An Attribution Approach to Consumer Evaluations in Logistics Customer Service Failure Situations

Authors


  • Acknowledgments: The authors gratefully acknowledge the love and support provided by their families and friends. In addition, the authors benefited from the professional support granted by their respective institutions as well as from the Marketing Group at the University of Illinois, Urbana-Champaign and, in particular, Professor Madhu Viswanathan. Finally, the authors are thankful for the many insightful and helpful comments provided by the JSCM reviewers and editors as well as the very amenable assistance offered by the Journal's staff.

Abstract

The primary goal of this study is to investigate the roles of expectations and purchase criticality on consumers' brand perceptions and attribution behaviors in service delivery failures. The provision of logistics services is often a crucial point in supply chain management that can influence brand perceptions of customers. Indeed, the level and the quality of customer service provided may determine whether the organization will retain existing customers or even attract new ones. As a consequence, a failure in logistics customer service and its effect on overall perceptions of a brand should not be underestimated. Furthermore, the involvement of a third-party logistics (3PL) company in this failure situation can create considerable shifts in the responses of consumers, especially in the attribution behavior for cause of failure. By applying scenario-based experiments, this study demonstrates the dynamics by which customer expectations, purchase criticality and 3PL companies affect consumer brand perceptions and attributions.

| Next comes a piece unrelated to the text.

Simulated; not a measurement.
{"formula": "SrAg11Zn", "space_group": "C2/m", "property": "electric field gradients and quadrupole couplings", "method": {"name": "r²SCAN", "program": "dft", "known_error": "In our tests on 74 crystals, 83 quadrupole couplings of various elements lay typically 10% from the measured ones, and within 25% four times in five, though small ones can be far off."}, "notes": ["The gradients are for atoms at rest. Vzz is the tensor's principal value of largest size. A coupling is the size of eQVzz/h, for the isotope's tabulated quadrupole moment Q (Stone, IAEA, INDC(NDS)-0833, 2021). A site's number counts its element's sites in the structure's order."], "caution": "Some of these results are doubtful; see the notes after them.", "values": {"sites": {"Sr": {"Vzz_1e21_V_per_m2": 0.28, "asymmetry": 0.47, "isotope": "87Sr", "quadrupole_coupling_size_MHz": 2.06, "highest_NQR_line_MHz": 0.337}, "Ag1": {"Vzz_1e21_V_per_m2": 7.02, "asymmetry": 0.45}, "Ag2": {"Vzz_1e21_V_per_m2": 7.2, "asymmetry": 0.94}, "Ag3": {"Vzz_1e21_V_per_m2": -7.4, "asymmetry": 0.08}, "Ag4": {"Vzz_1e21_V_per_m2": 4.56, "asymmetry": 0.79}, "Zn": {"Vzz_1e21_V_per_m2": -4.8, "asymmetry": 0.3, "Vzz_axis": "at 38° to its shortest bond (to Ag)", "isotope": "67Zn", "quadrupole_coupling_size_MHz": 14.2, "highest_NQR_line_MHz": 4.17}}}, "structure": {"cell": {"a": 5.435, "b": 13.424, "c": 7.188, "beta": 109.72}, "sites": [["Sr", "2a", 0, 0, 0], ["Ag", "2c", 0, 0, 0.5], ["Ag", "4e", 0.25, 0.25, 0], ["Ag", "8j", 0.0986, 0.3908, 0.2272], ["Ag", "8j", 0.1619, 0.1773, 0.3538], ["Zn", "2d", 0, 0.5, 0.5]], "relaxed_in": "r²SCAN", "starting_structure": "a calculated one from the Alexandria database"}, "ground_state": {"method": "r²SCAN", "program": "dft", "energy_above_hull_meV_per_atom": 12, "magnetic_order": "none"}, "notes_on_the_results": {"notes": ["At Sr, Ag1, Ag2, Ag3 and Ag4, a coarser mesh of k-points may change the gradient by up to a quarter, or by 0.04 × 10²¹ V/m² where it is small.", "Where the asymmetry is near 1, Vzz's sign and axis say little."]}, "run_times": {"this_property": ["r²SCAN single point with electric field gradients, 2 runs (13 atoms): 23 s (420 k-points) and 29 s (756 k-points) on 16 vCPUs (AMD EPYC)."]}}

The results suggest the presence of two expectation-based buffering effects in delivery failures. The first buffering effect is revealed in overall brand evaluation and repurchase intention, while the second buffering effect is observed in consumer brand attribution. The findings indicate that higher expectations may protect the brand and cause more attribution to the third-party service provider. Additionally, it is shown that criticality of the purchase has crucial impacts on brand evaluations and attributions.